But on Monday, following a May 20 Tribune report about the case, Walters reduced the charges against Bell, the first of the accused to go to trial. Walters has not revealed his plans regarding the other defendants, one of whom is being prosecuted as a juvenile.
The aggravated battery charge against Bell involved the use of a dangerous weapon. Although no evidence of a gun, knife or other weapon was introduced, Walters argued, and the jury agreed, that the tennis shoes Bell was wearing at the time of the attack qualified as a dangerous weapon.
There were inconsistencies in the testimony of prosecution witnesses. Some said they saw Bell strike the victim in the face during a melee outside the gym, others said Bell struck the victim in the back, while still others said they were not sure Bell was involved.
Bell's court-appointed public defender, Blane Williams, had urged the teenager to accept a plea bargain on the eve of the trial, but Bell declined. Williams, who is black, did not challenge the composition of the jury pool, which included no African-Americans, and the defense rested without calling any witnesses. He also excluded the teenager's parents from the courtroom.
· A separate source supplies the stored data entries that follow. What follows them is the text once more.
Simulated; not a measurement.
{"formula": "C17H13NO3", "space_group": "P-1", "property": "orbital make-up of the electronic states", "method": {"name": "r²SCAN+rVV10, with Löwdin's projections of the states", "program": "our DFT code", "known_error": "In our tests on 61 crystals, our DFT code and VASP agreed within 0.05 eV on a centre and 1 point on a share nine times in ten, but another choice of orbitals often changes a share by 10 to 60% of itself, and typically moves a centre by 0.1 eV, or by 0.3 for an early metal's d and 0.7 for a metal's p."}, "notes": ["Our DFT code projects the states on free atoms' orbitals, made orthogonal by Löwdin's method, and our own script averages over energy, so counts and shares are approximate.", "A shell's centre is the mean energy of the middle 80% of its filled states, over all its element's atoms, and its marks are the means around their 10% and 90% points. Its count includes its share of the bonds, so a formally empty shell has one too.", "What a shell has below the lowest energy that is counted, as in the 2s bands of N, O and F, is left out, so its count can be short.", "Energies are from the valence-band top, and states are counted down to −12 eV. A shell may have gaps between its marks, so its centre is a mean and needn't be a level. Weight in a distant band can pull a mark far out, and the centre too.", "The shares of the highest filled and the lowest empty state are means over any states that are degenerate with them. Those within 0.3 eV can differ, since a flatter band nearby can outweigh that state.", "The rest of the states lies in shells that aren't named, such as most elements' outer s, or in no orbital, as between the atoms."], "caution": "The crystal's structure or ground state is in some doubt; see the notes after the results.", "values": {"filled_shells": {"C 2p": {"electrons_per_atom": 2.7, "centre_eV": -5.17, "lower_mark_eV": -9.6, "upper_mark_eV": -1.4}, "H 1s": {"electrons_per_atom": 0.7, "centre_eV": -5.82, "lower_mark_eV": -9.6, "upper_mark_eV": -3.3}, "O 2p": {"electrons_per_atom": 4.3, "centre_eV": -4.76, "lower_mark_eV": -8.5, "upper_mark_eV": -1.5}, "N 2p": {"electrons_per_atom": 3.6, "centre_eV": -3.92, "lower_mark_eV": -9.1, "upper_mark_eV": -1.1}}, "shares_within_0.3_eV_of_the_valence_band_top_percent": {"C 2p": 74, "O 2p": 17, "N 2p": 7, "H 1s": 1, "the rest": 1}, "shares_within_0.3_eV_of_the_conduction_band_bottom_percent": {"C 2p": 86, "O 2p": 9, "N 2p": 2, "the rest": 3}, "shares_of_the_highest_filled_state_percent": {"C 2p": 74, "O 2p": 17, "N 2p": 7, "H 1s": 1, "the rest": 1}, "shares_of_the_lowest_empty_state_percent": {"C 2p": 87, "O 2p": 7, "N 2p": 3, "the rest": 3}}, "structure": {"cell": {"a": 8.723, "b": 9.294, "c": 9.726, "alpha": 63.16, "beta": 66.57, "gamma": 72.13}, "sites": [["C", "2i", 0.0046, 0.2694, 0.1647], ["C", "2i", 0.0291, 0.6445, 0.2882], ["C", "2i", 0.0201, 0.1539, 0.1052], ["C", "2i", 0.0657, 0.2607, 0.6245], ["C", "2i", 0.1207, 0.4738, 0.1722], ["C", "2i", 0.1408, 0.3506, 0.1121], ["C", "2i", 0.1709, 0.1185, 0.9931], ["C", "2i", 0.2042, 0.6659, 0.1877], ["C", "2i", 0.2348, 0.2655, 0.5169], ["C", "2i", 0.2676, 0.9345, 0.3947], ["C", "2i", 0.293, 0.3129, 1.0017], ["C", "2i", 0.304, 0.154, 0.4361], ["C", "2i", 0.3071, 0.1973, 0.9423], ["C", "2i", 0.3327, 0.3811, 0.48], ["C", "2i", 0.4617, 0.1655, 0.3183], ["C", "2i", 0.4475, 0.7162, 0.7173], ["C", "2i", 0.4901, 0.39, 0.3646], ["H", "2i", 0.0006, 0.1707, 0.6381], ["H", "2i", 0.085, 0.9101, 0.852], ["H", "2i", 0.1112, 0.7012, 0.7482], ["H", "2i", 0.174, 0.8533, 0.4523], ["H", "2i", 0.1831, 0.0271, 0.9479], ["H", "2i", 0.279, 0.4655, 0.5416], ["H", "2i", 0.2763, 1.0015, 0.2671], ["H", "2i", 0.3278, 0.7054, 0.8126], ["H", "2i", 0.3898, 0.8628, 0.4079], ["H", "2i", 0.4002, 0.372, 0.9642], ["H", "2i", 0.4262, 0.1679, 0.8582], ["H", "2i", 0.4375, 0.5182, 0.6649], ["H", "2i", 0.4875, 0.9147, 0.7479], ["O", "2i", 0.2077, 0.0429, 0.479], ["O", "2i", 0.2567, 0.5524, 0.1146], ["O", "2i", 0.2967, 0.7544, 0.1615], ["N", "2i", 0.0127, 0.4785, 0.7273]], "relaxed_in": "r²SCAN+rVV10", "starting_structure": "a measured one from the Crystallography Open Database"}, "ground_state": {"method": "r²SCAN+rVV10", "program": "our DFT code", "energy_above_hull_meV_per_atom": 229, "magnetic_order": "none"}, "notes_on_the_results": {"notes": ["The remaining notes are on the crystal's structure and ground state.", "Its volume ends 8% smaller than in the measured structure from which it began. The calculation leaves out thermal and zero-point expansion.", "In our tests on crystals of molecules, so narrow a gap in r²SCAN+rVV10 was typically 25 to 40% narrower than HSE06's, which may itself be too narrow."]}, "run_times": {"this_property": ["Our DFT code, r²SCAN+rVV10 single point with density of states (68 atoms, 36 k-points, 7×7×7 k-mesh for the density of states): 5.1 min on 16 vCPUs (AMD EPYC)."]}}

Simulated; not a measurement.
{"formula": "BaMgSn", "space_group": "P6_3/mmc", "property": "relaxed structure and formation energy", "method": {"name": "r²SCAN", "program": "dft", "known_error": "On alloys and other crystals with few anions or none in our tests, it missed measured formation enthalpies by 0.05 eV per atom and volumes by 1.5% on average. Its competing phases and elements may have used any of our builds. Put on one zero, their energies agreed within 0.13 meV per atom in nine of ten, but about one magnetic run in fifty ended in another state."}, "notes": ["A learned potential took the relaxation's first steps, and DFT finished it. No distortion of lower symmetry was looked for, except any that an order of spins or orbitals brings, so the crystal may be unstable against one.", "The hull is built from a list of measured and predicted phases of these elements, in the same method. Most of those were relaxed by a learned potential and then loosely by DFT, which in a few left the potential's cell as it was.", "The formation energy is relative to bcc Ba, hcp Mg and grey Sn.", "r²SCAN puts grey tin, the reference for Sn, about 0.1 eV per atom too far below white tin, the metal (against the real difference in Mehl et al., arXiv:2010.07168). So a metal's formation energy can be about 0.1 eV too high for each Sn atom, as our fit to measured intermetallics also finds, with a wide scatter. That changes its energy above the hull only where elemental Sn is a competing phase."], "caution": "Some of these results are doubtful; see the notes after them.", "structure": {"cell": {"a": 4.999, "c": 9.709}, "sites": [["Ba", "2a", 0, 0, 0], ["Mg", "2c", "1/3", "2/3", 0.25], ["Sn", "2d", "1/3", "2/3", 0.75]], "relaxed_in": "r²SCAN", "before_relaxation": {"source": "a calculated one from the Alexandria database", "space_group": "P6_3/mmc", "cell": {"a": 5.068, "c": 9.346}, "sites": [["Ba", "2a", 0, 0, 0], ["Mg", "2c", "1/3", "2/3", 0.25], ["Sn", "2d", "1/3", "2/3", 0.75]]}}, "values": {"formation_energy_eV_per_atom": -0.633, "energy_above_hull_meV_per_atom": 66, "cohesive_energy_eV_per_atom": 2.97, "band_gap_eV": 0.06, "gap_is_direct": false, "least_direct_gap_eV": 0.49, "density_g_per_cm3": 4.43, "volume_Å3_per_atom": 35.01, "magnetic_order": "none", "formation_energy_with_spin_orbit_eV_per_atom": -0.635, "band_gap_with_spin_orbit_eV": 0.0, "states_at_fermi_level_with_spin_orbit_per_eV_per_atom": 0.018, "dimensions_of_bonding": 3, "is_polar": false, "nearest_neighbours_Å": {"Mg–Sn": 2.89, "Ba–Mg": 3.77}, "neighbours": {"Ba": "6 Mg at 3.77 Å and 6 Sn at 3.77 Å", "Mg": "3 Sn at 2.89 Å and 6 Ba at 3.77 Å", "Sn": "3 Mg at 2.89 Å and 6 Ba at 3.77 Å"}, "lowest_mixture_of_other_formulas": [{"formula": "Ba3Mg4Sn4", "space_group": "Immm", "share_of_atoms": 0.749, "formation_energy_eV_per_atom": -0.62, "structure_is_from": "Alexandria"}, {"formula": "Ba2Sn", "space_group": "Pnma", "share_of_atoms": 0.183, "formation_energy_eV_per_atom": -0.769, "structure_is_from": "the Materials Project"}, {"formula": "Ba2Mg17", "space_group": "R-3m", "share_of_atoms": 0.068, "formation_energy_eV_per_atom": -0.068, "structure_is_from": "the Materials Project"}], "energy_above_that_mixture_meV_per_atom": -23}, "notes_on_the_results": {"notes": ["The values with spin–orbit coupling rest on a further run, with no atom moved. All the others leave it out. The states at the Fermi level that it has with the coupling are averaged over about 0.1 eV, and the mesh of k-points doesn't resolve so few.", "With a gap as narrow as this crystal's, r²SCAN can put the wrong valley lowest, as it does in Ge.", "The crystal lies 66 meV per atom above another structure of this formula, in space group P4/nmm. That structure has a formation energy of −0.699 eV per atom and 33.3 Å³ per atom, and is listed with 6 atoms in its primitive cell. On its own mesh of k-points, that structure's gap is zero in r²SCAN.", "The relaxed crystal is itself among the listed phases, one built by analogy with a form of BaZnSn.", "No moments survive from a start with parallel spins.", "The band gap is indirect, from Γ to M. The least direct gap lies at Γ.", "With spin–orbit coupling it has no gap, as the valence and conduction bands overlap by at least 0.07 eV.", "In r²SCAN, a gap as narrow as this crystal's is often half the real one, or less."]}, "run_times": {"relaxation_and_ground_state": ["The learned potential PET-MAD, first guess at the structure, which DFT may not use (6 atoms): 12 s on 4 vCPUs (AMD EPYC).", "r²SCAN single point, 4 runs (6 atoms): from 8 s (196 k-points, light settings) to 14 s (196 k-points, spin-polarised, light settings) on 4 vCPUs (Intel Xeon), summing to 41 s.", "r²SCAN relaxation, 2 runs (6 atoms, 256 k-points): 14 s (3 steps) and 18 s (5 steps) on 4 vCPUs (Intel Xeon).", "r²SCAN relaxation (6 atoms, 500 k-points, 3 steps): 6 s on 16 vCPUs (Intel Xeon).", "r²SCAN single point with band energies, 2 runs (6 atoms, 256 k-points): 12 s (bands at 18 k-points) and 16 s (bands at 108 k-points) on 4 vCPUs (Intel Xeon).", "r²SCAN+SOC single point with band energies (6 atoms, 196 k-points, bands at 9 k-points): 9 s on 16 vCPUs (Intel Xeon).", "r²SCAN+SOC single point with density of states (6 atoms, 108 k-points, 864-point k-mesh for the density of states): 8 s on 16 vCPUs (Intel Xeon).", "Together these used 14 vCPU-minutes."]}}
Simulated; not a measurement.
{"formula": "TlSi3As3", "space_group": "Pbam", "property": "orbital make-up of the electronic states", "method": {"name": "r²SCAN+rVV10, with Löwdin's projections of the states", "program": "our DFT code", "known_error": "In our tests on 61 crystals, our DFT code and VASP agreed within 0.05 eV on a centre and 1 point on a share nine times in ten, but another choice of orbitals often changes a share by 10 to 60% of itself, and typically moves a centre by 0.1 eV, or by 0.3 for an early metal's d and 0.7 for a metal's p."}, "notes": ["Our DFT code projects the states on free atoms' orbitals, made orthogonal by Löwdin's method, and our own script averages over energy, so counts and shares are approximate.", "A shell's centre is the mean energy of the middle 80% of its filled states, over all its element's atoms, and its marks are the means around their 10% and 90% points. Its count includes its share of the bonds, so a formally empty shell has one too.", "Energies are from the valence-band top, and states are counted down to −17 eV. A shell may have gaps between its marks, so its centre is a mean and needn't be a level. Weight in a distant band can pull a mark far out, and the centre too.", "The shares of the highest filled and the lowest empty state are means over any states that are degenerate with them. Those within 0.3 eV can differ, since a flatter band nearby can outweigh that state.", "The rest of the states lies in shells that aren't named, such as most elements' outer s, or in no orbital, as between the atoms.", "These states are calculated without spin–orbit coupling, which would split Tl 6p, and could mix or swap the make-up of the band edges.", "The remaining notes are on the crystal's structure and ground state.", "With spin–orbit coupling a gap in r²SCAN+rVV10 is usually too narrow, so it needn't be nearer the real one than the gap without."], "caution": "The crystal's structure or ground state is in some doubt; see the notes after the results.", "structure": {"cell": {"a": 10.05, "b": 18.68, "c": 3.653}, "sites": [["Tl", "4g", 0.182, 0.1979, 0], ["Si", "4g", 0.1121, 0.9847, 0], ["Si", "4g", 0.1755, 0.8643, 0], ["Si", "4h", 0.0925, 0.4626, 0.5], ["As", "4g", 0.085, 0.3815, 0], ["As", "4h", 0.1046, 0.7954, 0.5], ["As", "4h", 0.2192, 0.0422, 0.5]], "relaxed_in": "r²SCAN+rVV10", "starting_structure": "a guess, made by putting other elements into another crystal's structure, and relaxing or resizing it with learned potentials"}, "values": {"filled_shells": {"Tl 6s": {"electrons_per_atom": 1.9, "centre_eV": -5.5, "lower_mark_eV": -7.4, "upper_mark_eV": -2.1}, "Tl 6p": {"electrons_per_atom": 1.0, "centre_eV": null, "lower_mark_eV": null, "upper_mark_eV": -1.3}, "Si 3p": {"electrons_per_atom": 2.6, "centre_eV": null, "lower_mark_eV": null, "upper_mark_eV": -2.2}, "As 4s": {"electrons_per_atom": 1.6, "centre_eV": -11.1, "lower_mark_eV": -13.5, "upper_mark_eV": -4.6}, "As 4p": {"electrons_per_atom": 3.5, "centre_eV": -3.6, "lower_mark_eV": -7.8, "upper_mark_eV": -1.5}}, "shares_within_0.3_eV_of_the_valence_band_top_percent": {"As 4p": 62, "Tl 6s": 14, "Si 3p": 13, "As 4s": 4, "Tl 6p": 3, "the rest": 4}, "shares_within_0.3_eV_of_the_conduction_band_bottom_percent": {"Tl 6p": 32, "Si 3p": 24, "As 4p": 17, "As 4s": 8, "Tl 6s": 1, "the rest": 17}, "shares_of_the_highest_filled_state_percent": {"As 4p": 59, "Si 3p": 16, "Tl 6s": 13, "As 4s": 6, "Tl 6p": 2, "the rest": 4}, "shares_of_the_lowest_empty_state_percent": {"Tl 6p": 29, "Si 3p": 24, "As 4p": 15, "As 4s": 9, "the rest": 23}}, "ground_state": {"method": "r²SCAN+rVV10", "program": "our DFT code", "energy_above_hull_meV_per_atom": 0, "magnetic_order": "none"}, "notes_on_the_results": {"notes": ["Part of Tl 6p lies far down, among the s bands, which pull its lower mark down to −12.2 eV, and can pull its centre too, which comes out at −4.42 eV, so neither is given as a value.", "Part of Si 3p lies far down, among the s bands, which pull its lower mark down to −11.6 eV, and can pull its centre too, which comes out at −5.08 eV, so neither is given as a value.", "The remaining notes are on the crystal's structure and ground state.", "The ground state's band edges weren't searched for again with spin–orbit coupling, so its gap with that may be too wide.", "In r²SCAN+rVV10, a gap as narrow as this crystal's is often half the real one, or less."]}, "run_times": {"this_property": ["Our DFT code, r²SCAN+rVV10 single point with density of states (28 atoms, 72 k-points, 270-point k-mesh for the density of states): 1.9 min on 16 vCPUs (Intel Xeon)."]}}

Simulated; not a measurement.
{"formula": "Ca2PdGa12", "space_group": "P4/mmm", "property": "relaxed structure and formation energy", "method": {"name": "r²SCAN", "program": "dft", "known_error": "On alloys and other crystals with few anions or none in our tests, it missed measured formation enthalpies by 0.05 eV per atom and volumes by 1.5% on average. Its competing phases and elements may have used any of our builds. Put on one zero, their energies agreed within 0.13 meV per atom in nine of ten, but about one magnetic run in fifty ended in another state."}, "notes": ["The hull is built from a list of measured and predicted phases of these elements, in the same method. Most of those were relaxed by a learned potential and then loosely by DFT, which in a few left the potential's cell as it was.", "In our tests the cohesive energies of 22 transition metals missed by 0.4 eV per atom on average, and a compound carries its elements' errors in proportion.", "The states at the Fermi level are averaged over about 0.1 eV.", "A label such as Ga1 counts that element's sites, in the structure's order.", "The formation energy is relative to fcc Ca, fcc Pd (ferromagnetic in r²SCAN, unlike the real metal; the moments lower that metal by about 10 meV per Pd atom) and α-Ga.", "Our list of phases has no other structure of this formula, so none was compared."], "structure": {"cell": {"a": 4.263, "c": 15.897}, "sites": [["Ca", "2g", 0, 0, 0.2482], ["Pd", "1a", 0, 0, 0], ["Ga", "2h", 0.5, 0.5, 0.182], ["Ga", "2h", 0.5, 0.5, 0.3353], ["Ga", "4i", 0, 0.5, 0.089], ["Ga", "4i", 0, 0.5, 0.4228]], "relaxed_in": "r²SCAN", "before_relaxation": {"source": "a calculated one from the Alexandria database", "space_group": "P4/nbm", "origin_choice": 2, "cell": {"a": 6.084, "c": 15.94}, "sites": [["Ca", "4h", 0.75, 0.25, 0.2505], ["Pd", "2c", 0.75, 0.25, 0], ["Ga", "4g", 0.25, 0.25, 0.1896], ["Ga", "4g", 0.25, 0.25, 0.3458], ["Ga", "8m", 0, 1, 0.0906], ["Ga", "8m", 0.0795, 0.9205, 0.4318]]}}, "values": {"formation_energy_eV_per_atom": -0.381, "energy_above_hull_meV_per_atom": 4, "cohesive_energy_eV_per_atom": 3.2, "band_gap_eV": 0.0, "states_at_fermi_level_per_eV_per_atom": 0.25, "unenhanced_sommerfeld_coefficient_mJ_per_K2_per_mol_of_atoms": 0.58, "density_g_per_cm3": 5.88, "volume_Å3_per_atom": 19.26, "magnetic_order": "none", "dimensions_of_bonding": 3, "is_polar": false, "nearest_neighbours_Å": {"Ga–Ga": 2.44, "Pd–Ga": 2.56, "Ca–Ga": 3.19}, "neighbours": {"Ca": "16 Ga at 3.19 to 3.50 Å", "Pd": "8 Ga at 2.56 Å [cube]", "Ga1": "5 Ga (1 at 2.44 and 4 at 2.59 Å) and 4 Ca at 3.19 Å", "Ga2": "5 Ga (1 at 2.44 and 4 at 2.54 Å) and 4 Ca at 3.32 Å", "Ga3": "2 Pd at 2.56 Å, 7 Ga (2 at 2.59, 1 at 2.83 and 4 at 3.01 Å) and 2 Ca at 3.31 Å", "Ga4": "7 Ga (1 at 2.46, 2 at 2.54 and 4 at 3.01 Å) and 2 Ca at 3.50 Å"}, "shortest_distances_of_other_pairs_Å": {"Ca–Pd": 3.95}, "lowest_mixture_of_other_formulas": [{"formula": "Ca2PdGa10", "space_group": "I4/mmm", "share_of_atoms": 0.867, "formation_energy_eV_per_atom": -0.443, "structure_is_by_analogy": true}, {"formula": "Ga", "share_of_atoms": 0.133}], "energy_above_that_mixture_meV_per_atom": 4}, "notes_on_the_results": {"notes": ["DFT reaches this structure both by itself and after a learned potential has taken the relaxation's first steps. No distortion of lower symmetry was looked for, except any that an order of spins or orbitals brings, so the crystal may be unstable against one.", "The crystal's relaxation began in space group P4/nbm with 30 atoms in the primitive cell, and ended within 0.03 Å of the higher symmetry of space group P4/mmm.", "No moments survive from a start with parallel spins."]}, "run_times": {"relaxation_and_ground_state": ["The learned potential PET-MAD, first guess at the structure, which DFT may not use (30 atoms): 18 s on 4 vCPUs (AMD EPYC).", "r²SCAN single point, 7 runs: from 15 s (15 atoms, 128 k-points, light settings) to 34 s (15 atoms, 288 k-points) on 4 vCPUs (Intel Xeon), summing to 3.0 min.", "r²SCAN single point (30 atoms, 64 k-points, spin-polarised, light settings): 30 s on 16 vCPUs (Intel Xeon).", "r²SCAN relaxation, 7 runs: from 15 s (15 atoms, 144 k-points, 5 steps) to 64 s (30 atoms, 72 k-points, 10 steps) on 16 vCPUs (Intel Xeon), summing to 4.4 min.", "r²SCAN single point with band energies (15 atoms, 243 k-points, bands at 102 k-points): 25 s on 16 vCPUs (Intel Xeon).", "Together these used 99 vCPU-minutes."]}}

"Blane Williams did not want to go to trial, he was not prepared to go to trial and he was angry when he was forced to go to trial," said Alan Bean, director of Friends of Justice, a Texas-based civil rights group that has closely followed the Jena case. "So he just sort of plowed ahead and decided to go through the motions."
Williams did not return calls seeking comment about his handling of the case.
"The appellate court now gets a chance to set this right," Williams told The Associated Press after the verdict.